Exercise directions: All that is wanted is a word-for-word copy of the data from its first line to the line containing "lithium titanium nitride", both included.

Data excerpts:
Crystal, Symmetry, Theory, Result
titanium indium carbide Ti2In5C, "P-3m1, trigonal", DFT-r2SCAN, net moment 0.00 μB per atom
NaTaSi2O7·3H2O, "P1, triclinic", "at 0 K, r2SCAN", largest clamped Pockels coefficient r 22.66 pm/V; largest clamped n³r 122.5 pm/V; clamped n³r over the permittivity along the field in the best direction 8.98 pm/V
Ge2K2O7Pb2, "R-3m, rhombohedral", DFT-r2SCAN, volume 19.1 Å³ per atom
lithium titanium nitride Li2TiN2, "P-3m1, trigonal", "r2SCAN, harmonic", "lowest optical phonon at Γ (negative if imaginary) by r2SCAN 112 cm⁻¹; highest phonon at Γ without the LO shift by r2SCAN 699 cm⁻¹; lowest phonon among the waves that double the cell (negative if imaginary) by r2SCAN -142 cm⁻¹; most imaginary phonon (negative, or 0 if there is none) by r2SCAN -142 cm⁻¹; top of the phonon spectrum by r2SCAN 748 cm⁻¹"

{"formula": "amorphous (Al2O3)0.411(SiO2)0.45(B2O3)0.14", "xc": "r²SCAN+rVV10", "remark": "a learned potential made the glass", "mean Born charge (Al) [e]": 2.74, "mean Born charge (B) [e]": 2.23, "mean Born charge (O) [e]": -1.68, "mean Born charge (Si) [e]": 3.15}
{"formula": "amorphous Ge11Se81Te8", "xc": "r²SCAN+rVV10", "remark": "a learned potential made the glass", "mean Born charge (Ge) [e]": 2.39, "mean Born charge (Se) [e]": -0.39, "mean Born charge (Te) [e]": 0.70}
{"formula": "amorphous Hf0.48Zr0.31Al0.21O1.703N0.128", "xc": "r²SCAN+rVV10", "remark": "a learned potential made the glass", "mean Born charge (Al) [e]": 3.02, "mean Born charge (Hf) [e]": 4.88, "mean Born charge (N) [e]": -3.00, "mean Born charge (O) [e]": -2.44, "mean Born charge (Zr) [e]": 5.06}
{"formula": "amorphous (ZrO2)0.408(HfO2)0.366(TiO2)0.178(La2O3)0.047", "xc": "r²SCAN+rVV10", "remark": "a learned potential made the glass", "mean Born charge (Hf) [e]": 5.09, "mean Born charge (La) [e]": 4.38, "mean Born charge (O) [e]": -2.55, "mean Born charge (Ti) [e]": 4.68, "mean Born charge (Zr) [e]": 5.17}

Computed values

Within hybrid DFT (HSE06), Ga4N2AsSb (P-4m2, #115) is found to have a D(E) averaged from about 0.2 eV below to about 0.2 eV above E_F of 0.133 states/eV per atom. PtCu6Ga (P-6m2, #187) was studied in r2SCAN-L (remark: doubtful), where its D(E) averaged from about 0.2 eV below to about 0.2 eV above E_F equals 0.332 states/eV per atom. NbRu2Li (Fm-3m, #225) was studied in r2SCAN-L, where its D(E) averaged from about 0.2 eV below to about 0.2 eV above E_F equals 0.846 states/eV per atom and its average electron speed at the Fermi level equals 3.718 10⁵ m/s. IrRe3 (Pm-3m, #221) was studied in DFT-LDA (remark: doubtful), where its D(E) averaged from about 0.2 eV below to about 0.2 eV above E_F equals 0.682 states/eV per atom and its average electron speed at the Fermi level equals 5.616 10⁵ m/s. CrSeS (P3m1) was studied in SCAN, where its D(E) averaged from about 0.2 eV below to about 0.2 eV above E_F equals 0.493 states/eV per atom, its average electron speed at the Fermi level equals 4.316 10⁵ m/s, its spin polarization ratio near the Fermi energy equals 54.88 % and its highest spin moment of any atom equals 2.554 μB. Within hybrid DFT (HSE06), GdScP2 (R-3m, #166) is found to have a D(E) averaged from about 0.2 eV below to about 0.2 eV above E_F of 0.076 states/eV per atom, a spin polarization ratio near the Fermi energy of 19.63 % and a highest spin moment of any atom of 6.885 μB. Sr2HfPbSe6 (P4mm, #99) was studied in DFT-LDA, where its D(E) averaged from about 0.2 eV below to about 0.2 eV above E_F equals 0.471 states/eV per atom. Sc5Fe4Cu (P4/mmm, #123) was studied in DFT (PBEsol), where its D(E) averaged from about 0.2 eV below to about 0.2 eV above E_F equals 1.077 states/eV per atom, its spin polarization ratio near the Fermi energy equals -45.36 % and its highest spin moment of any atom equals 1.084 μB. Au2AgSn4 (R-3m, #166) was studied in AM05, where its D(E) averaged from about 0.2 eV below to about 0.2 eV above E_F equals 0.408 states/eV per atom. Within r2SCAN-L, Hf4B3C (Pm-3m) is found to have a D(E) averaged from about 0.2 eV below to about 0.2 eV above E_F of 0.475 states/eV per atom. Within WC, USn (R-3m, #166) (uniaxial strain ε = +0.8% along [0001]) is found to have a D(E) averaged from about 0.2 eV below to about 0.2 eV above E_F of 2.189 states/eV per atom, an average electron speed at the Fermi level of 2.395 10⁵ m/s, a spin polarization ratio near the Fermi energy of 54.56 % and a highest spin moment of any atom of 1.722 μB. NiAs-type titanium monosulfide (external pressure of 3 GPa) was studied in DFT (r2SCAN) (remark: doubtful: the average over energy may be far from the value at the Fermi level itself, and can even change the other way), where its D(E) averaged from about 0.2 eV below to about 0.2 eV above E_F equals 0.601 states/eV per atom. Within hybrid DFT (HSE06), V2CoNi2Si4 (P3m1, #156) is found to have a D(E) averaged from about 0.2 eV below to about 0.2 eV above E_F of 0.267 states/eV per atom, a spin polarization ratio near the Fermi energy of -66.29 % and a highest spin moment of any atom of 1.145 μB. BaPd2Sb2 (I4/mmm, #139) (uniaxial strain ε = +1.2% along [100]) was studied in SCAN, where its D(E) averaged from about 0.2 eV below to about 0.2 eV above E_F equals 0.404 states/eV per atom. Mn3Fe3PtCo (P4mm) (+1.5% biaxial strain in the (001) plane, other dimensions held) was studied in DFT (r2SCAN), where its D(E) averaged from about 0.2 eV below to about 0.2 eV above E_F equals 0.797 states/eV per atom, its spin polarization ratio near the Fermi energy equals -10.21 % and its highest spin moment of any atom equals 3.192 μB. Sc2BC2 (I4/mmm, #139) was studied in DFT (PBEsol), where its D(E) averaged from about 0.2 eV below to about 0.2 eV above E_F equals 0.366 states/eV per atom.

Simulation summary

## Pd2Pb2SeS [No. 4], (4+4) SL
DFT (PBEsol) results
energy of formation: -0.37 eV/atom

Computed values

amorphous phase of Ta2O5, reaction Ta-O + H2 → Ta-H + H-O of one molecule with one Ta-O bond, one typical site, d(Ta–O) = 2.02 Å, ∠Ta–O–Ta = 167°, attacked Ta coordination 6 O, leaving O coordination 2 Ta, molecule not yet present by r2SCAN+rVV10 (remark: a learned potential made the glass) => partial charge of the attacked tantalum from Bader analysis 2.99 e, net Bader charge on the departing O -1.13 e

Calculated properties

| Crystal | Case | Theory | Remark | Result |
|---|---|---|---|---|
| gas-phase dissociative ionization e⁻ + W(vinyl)Cl5 → W(vinyl)Cl4⁺ + Cl + 2 e⁻ | - | PBE0-D3(BJ)//ωB97X-D3(BJ) | not checked against measurements | reaction threshold energy from thermochemistry at 0 K 10.02 eV |
| gas-phase dissociative ionization e⁻ + NHtBu → NtBu + H⁺ + 2 e⁻ | parent molecule: tert-butylaminyl radical | B2GP-PLYP-D3(BJ)//ωB97X-D3(BJ) | not checked against measurements | reaction threshold energy from thermochemistry at 0 K 17.15 eV |
| amorphous Ga-Zn mixed oxide with a molar Ga-to-Zn ratio of 2:1 | metal with a share of the trapped electrons at interstitial H (charge -1; with two electrons trapped on metals) | HSE06 ΔSCF on r2SCAN geometries | not checked against measurements; a learned potential made the glass; most sites include a lasting rearrangement of the glass; most sites are probably less stable than at charge +1 | 1σ spread of the Ga 2p core-level binding-energy shift over 7 sites where that atom is Ga 0.25 eV |
| pair of neutral Cl and Hf atoms in vacuum | lowest electronic state found, head-on collision, by centre-of-mass energy | scalar-relativistic PBE0 | not checked against measurements; lacks spin-orbit coupling, which matters here | minimum interatomic separation R_min in a collision at 1 eV 1.721 Å; minimum interatomic separation R_min in a collision at 3 eV 1.665 Å; minimum interatomic separation R_min in a collision at 10 eV 1.532 Å; minimum interatomic separation R_min in a collision at 30 eV 1.331 Å; minimum interatomic separation R_min in a collision at 100 eV 1.059 Å |
| amorphous Al2O3 surface at a coverage of 7.2 OH per nm² | surface O atom (bonded to H and Al, and to Al of the adsorbate; 0.1 Å below the adsorbate-free surface's top heavy atom) beside intact adsorbed AlCl3, coverage 0.90 per nm² | r2SCAN+rVV10 | one small patch, and a learned potential made the glass; the surface is metastable, as it has a lower form; a bond of the surface opens | bond length d(O-H) 0.97 Å; bond length d(O-Al) 1.84 Å; oxygen–aluminum bond distance to the adsorbate 1.80 Å |
| amorphous SiO2 with 4.1 OH per nm² | full inhibitor layer of benzaldehyde (bound by benzaldehyde + H* → C7H7O*), 1.45 nm² cell, 3.4 molecules per nm² | optB88-vdW//r2SCAN+rVV10 | r2SCAN+rVV10 missed its lab check on layers' densities and losses; one patch of a glass that a learned potential made; the slab has a lower form; this layer may not form | average reaction energy per molecule -0.66 eV; ΔE for re-adding the most weakly bound molecule to the layer -0.69 eV |
| cyclo[CH(CH2CH3)CH2CH2CH2CH2CH2]* + * → cyclo[C(CH2CH3)CH2CH2CH2CH2CH2]* + H* over Ru(0001) | - | optB88-vdW//rev-vdW-DF2 | the same calculation in rev-vdW-DF2 missed its lab check | energy barrier for the surface reaction from the adsorbed initial state 1.07 eV; ETS relative to the gas-phase reactant 0.03 eV |
| Ge(OH) + F⁻ channel of DEA to gaseous GeF(OH) | - | r2SCAN-D4//ωB97X-D3(BJ) | not checked against measurements | reaction threshold energy from thermochemistry at 0 K 2.37 eV |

{"formula": "GaSb", "sg": "I-4m2", "case": "-1.5% uniaxial strain along [110]", "xc": "LAK", "calculated band gap [eV]": 0.0, "experimental value": "unstrained GaSb (sphalerite, F-43m): band gap 0.7 eV"}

| compound | symmetry | case | functional | calculated energy gap [eV] |
|---|---|---|---|---|
| Ti3Co7 | C2/m, no. 12 | under 2.5 GPa | r2SCAN-L | 0.0 |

{"formula": "Ta2N", "sg": "P-31m", "case": "Br substituting for N (site 1 of 2), 1 in 9", "xc": "optB88-vdW", "density of states within about 0.4 eV of the Fermi level [states/eV per atom]": 0.536}
{"formula": "Cs₂CdGeS₂O₂", "sg": "C2", "xc": "DFT-r2SCAN", "hole mass (harmonic mean over directions) [m_e]": 1.607}
{"formula": "VAu₆Ag", "sg": "P4/mmm", "case": "neutral Au antisite on the vanadium site (Au_V), 32-atom cell", "xc": "DFT-r2SCAN", "mean outward shift of the defect site's first shell of neighbours [Å]": 0.033, "largest shift of a host atom [Å]": 0.037}
{"formula": "CoPtCu₂", "sg": "I4̄m2", "case": "(100) face, 7.4 Å film", "xc": "SCAN+rVV10", "magnetic moment [μB/atom]": 0.57}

DFT results

When Fe₅Al₆ (space group Immm) is calculated with DFT (r2SCAN), the net spin moment is 0.00 μ_B/atom.

When Ag2CdIn2S5 (space group I-42d) is calculated with DFT (r2SCAN), the net spin moment is 0.00 μ_B/atom.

Crystal; Symmetry; Theory; Elastic shear modulus [GPa]; Tensile modulus [GPa]
Hf₇Nb₄₂Ge₂₃; No. 6; r²SCAN; 90; 232
TiNbC₂; No. 166; r²SCAN; 210; 507
MgSb₂; No. 71; r²SCAN+rVV10; 27; 69
Sr4As2O; I4/mmm; r²SCAN; 36; 87
Ra₄RuO₆; No. 139; r²SCAN; 41; 105
In4Al5Sb9; I-4m2; r²SCAN+rVV10; 27; 70
Cu2Ge2Se3; I213; r²SCAN+rVV10; 13; 36
CuTaF₆; No. 148; r²SCAN; 9; 23
ilmenite-type magnesium metastannate; -; r²SCAN; 85; 216
Ti₃Ru₆AlSi₂; No. 70; r²SCAN; 128; 329
Ta₂Ir₂AlSb; No. 122; PBEsol; 83; 219
Ag7MgAl7RuF32; P1; r²SCAN; 34; 88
First-principles data

According to r2SCAN meta-GGA, tetragonal CoFe3Mn2 (P4/nmm) has a maximum magnetic moment on an individual atom of 3.70 μB, a spontaneous magnetization of 0.00 T, an abs((N_↑ − N_↓)/(N_↑ + N_↓)) at EF of 0.0 % and an E(lowest non-FM order) − E(FM) of -84 meV per magnetic atom.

{"formula": "Li3IrPd4Zn4In4", "sg": "Fm-3m, cubic", "xc": "rev-vdW-DF2", "computed band-gap energy [eV]": 0.0}
{"formula": "InAl2As3", "sg": "Pmn21, orthorhombic", "xc": "G0W0 with spin-orbit coupling", "computed band-gap energy [eV]": 1.2}
{"formula": "ScVO4", "sg": "Cmcm", "xc": "HSE", "computed band-gap energy [eV]": 4.6, "expt.": "ScVO4 (I41/amd): optical gap 3.49 eV (77 K, lowest band of the luminescence excitation spectrum)"}
{"formula": "Mg9W12(OH)2S24Br16", "sg": "P3, trigonal", "xc": "HSE", "computed band-gap energy [eV]": 2.1}
{"formula": "BiVWO7", "sg": "P-1, triclinic", "xc": "r2SCAN+rVV10", "computed band-gap energy [eV]": 2.3}
{"formula": "W4Mo5Se6S36", "sg": "P3, trigonal", "case": "start: r²SCAN", "xc": "GW (G0W0 from r2SCAN)", "computed band-gap energy [eV]": 2.5}
{"formula": "CaHf3O7", "sg": "R-3m, rhombohedral", "xc": "HSE", "computed band-gap energy [eV]": 4.7}
{"formula": "Zn9O8(OH)F", "sg": "P1, triclinic", "xc": "HSE06+D3", "computed band-gap energy [eV]": 2.5}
At the DFT-r2SCAN level, CuGa2Si2 (P-4m2) shows a crystal density of 4.72 g cm⁻³, a decomposition energy ΔEd (compound minus competing phases) of 212 meV atom⁻¹, an E_coh of 3.63 eV/atom and a DOS at EF of 0.29 per eV per atom. At the r²SCAN+U+rVV10 level, AgFe(SeO3)2 (R-3) shows a calculated minimum direct energy gap of 2.03 eV. At the r²SCANh level, Fe4Mo3O14 (I-42m) shows a cell volume per atom of 11 Å^3/atom. At the DFT-HSE06 level, ScTh2PN2S (R3m) shows a calculated band-gap energy of 1.9 eV. According to DFT-r2SCAN, ScAl(BO3)2 (R-3) has a crystal density of 3.53 g cm⁻³, a decomposition energy ΔEd (compound minus competing phases) of 2 meV atom⁻¹ and an E_coh of 6.82 eV/atom. According to DFT-HSE06, TcAs4 (C2/c) has a net magnetization of 0.0 Bohr magnetons per atom. At the DFT-r2SCAN level, CaMo4Au2 (Cmmm) shows a crystal density of 10.75 g cm⁻³, a decomposition energy ΔEd (compound minus competing phases) of 66 meV atom⁻¹, an E_coh of 4.75 eV/atom and a DOS at EF of 0.49 per eV per atom. According to PBEsol+DMFT at 600 K with J = 0.92 eV and a fixed double counting, paramagnetic, Ti4Mn6AlGe (P-3m1) (j: 0.92, double counting: fixed, bands: pbesol, kelvin: 600) has a paramagnetic DMFT band gap of 0.0 eV, a m*/m_DFT from DMFT of 1.83, a Sommerfeld parameter γ per f.u. in dynamical mean-field theory (DMFT) of 43.4 mJ/(mol K²), a maximum persistent local magnetic moment along one axis in the paramagnetic state (DMFT) of 0.77 μ_B and a maximum root-mean-square z component of the instantaneous local moment in DMFT of 2.24 μ_B.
First-principles data

NiCu3Sr2As4 (C222, no. 21) | DFT-PBE | average distance from Cu to its 4 nearest neighbors 2.479 Å
Ag2CuTeS3Cl (Cm, no. 8) | DFT-PBE | average distance from Cu to its 4 nearest neighbors 2.335 Å | average distance from Ag to its 4 nearest neighbors 2.597 Å
Zn2CuMgO4 (Pm, no. 6) | DFT (LDA) | average distance from Cu to its 4 nearest neighbors 1.948 Å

Response to the exercise:
Crystal, Symmetry, Theory, Result
titanium indium carbide Ti2In5C, "P-3m1, trigonal", DFT-r2SCAN, net moment 0.00 μB per atom
NaTaSi2O7·3H2O, "P1, triclinic", "at 0 K, r2SCAN", largest clamped Pockels coefficient r 22.66 pm/V; largest clamped n³r 122.5 pm/V; clamped n³r over the permittivity along the field in the best direction 8.98 pm/V
Ge2K2O7Pb2, "R-3m, rhombohedral", DFT-r2SCAN, volume 19.1 Å³ per atom
lithium titanium nitride Li2TiN2, "P-3m1, trigonal", "r2SCAN, harmonic", "lowest optical phonon at Γ (negative if imaginary) by r2SCAN 112 cm⁻¹; highest phonon at Γ without the LO shift by r2SCAN 699 cm⁻¹; lowest phonon among the waves that double the cell (negative if imaginary) by r2SCAN -142 cm⁻¹; most imaginary phonon (negative, or 0 if there is none) by r2SCAN -142 cm⁻¹; top of the phonon spectrum by r2SCAN 748 cm⁻¹"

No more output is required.